Philippine exports still outperform imports, further shrinking trade deficit
MANILA, NNA – Philippine exports edged up in June with their growth outperforming imports for the third straight month, further shrinking the trade deficit to the narrowest in over a year, data released by the Philippine Statistics Authority on Wednesday showed.
The Philippines’ total external trade in June amounted to $14.49 billion, down 5.8 percent from a year ago. The Philippine National Economic and Development Authority attributed the slowdown in external trade to the ongoing trade war, uncertainties over Brexit and geopolitical tensions.
―― Exports totaled $6.01 billion in June, up 1.5 percent on year. The increase was led by cathodes and sections of cathodes, of refined copper (+41.7 percent), fresh bananas (+24.4 percent), ignition wiring sets and other wiring sets used in vehicles, aircrafts and ships (+17.6 percent), and gold (+10.1 percent), among others goods. Electronics, the Philippines’ top export item, saw shipments of $3.54 billion, up 4.3 percent from a year earlier.

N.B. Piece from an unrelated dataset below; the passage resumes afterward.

Simulation summary

| compound | symmetry | system | method | remark | computed band gap [eV] | measured |
|---|---|---|---|---|---|---|
| Cu2GeSe3 (copper germanium selenide) | Cc | - | WC | doubtful: the gap is so narrow that the bands may be crossed or inverted | 0.1 | band gap 0.81 eV (300 K, optical absorption edge) |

―― Imports declined sharply by 10.4 percent to $8.48 billion in June from a year ago. The drop was due to reduced purchases of iron and steel (-40.3 percent), cereals and cereal preparations (-29.4 percent), industrial machinery and equipment (-20.7 percent), plastic in primary and non-primary forms (-16.4 percent), and transport equipment (-12.6 percent), among others.
―― Aside from trade tensions and the slowing economy of China, Michael Ricafort, economist at local lender Rizal Commercial Banking Corp., told NNA the decline in imports may also be attributed to the “government’s underspending from January-June 2019 that slowed down the purchases of imports used for various infrastructure projects, and slower growth in loans in recent months since loans are also used to finance the purchases of imports.”
―― Year-to-date, exports declined 0.8 percent to $34.11 billion on year, below the government projection of 2 percent for this year. Imports were also down by 1 percent to $53.12 billion from a year ago, also below the government forecast of 7 percent.
―― The continued decline in imports narrowed the Philippines’ trade deficit to $2.47 billion in June from the $3.55 billion in the same month last year. The June data is the narrowest since the $2.34 billion posted in March 2018.
―― Despite the trade slowdown, NEDA remains optimistic about the country’s resilience in its trade performance, noting the Philippines is among the countries in Asia with positive export growth.
―― Considering the uncertainty in global trade, Socioeconomic Planning Secretary Ernesto Pernia pointed out the need to diversify markets, among other factors, to compensate for the weak external trade, by establishing new trade ties and improving existing ones.
―― “In light of the current trade spat between (South) Korea and Japan, we need to complete the negotiations for the free trade agreement with South Korea and review the decade-old Philippines-Japan Economic Partnership Agreement to further expand the country’s exports in both markets,” Pernia was quoted in a NEDA press release as saying.
―― Meanwhile, Ruben Carlo Asuncion, chief economist at the UnionBank of the Philippines, told NNA in an email the positive growth in exports may be challenged as the global economy continues to show signs of slowing down due to the U.S.-China trade dispute. He also noted imports are expected to recover in the coming months as the government fully resumes its spending.
―― “This will drive imports higher, and the trade balance is expected to grow a larger deficit as 2019 ends,” he said.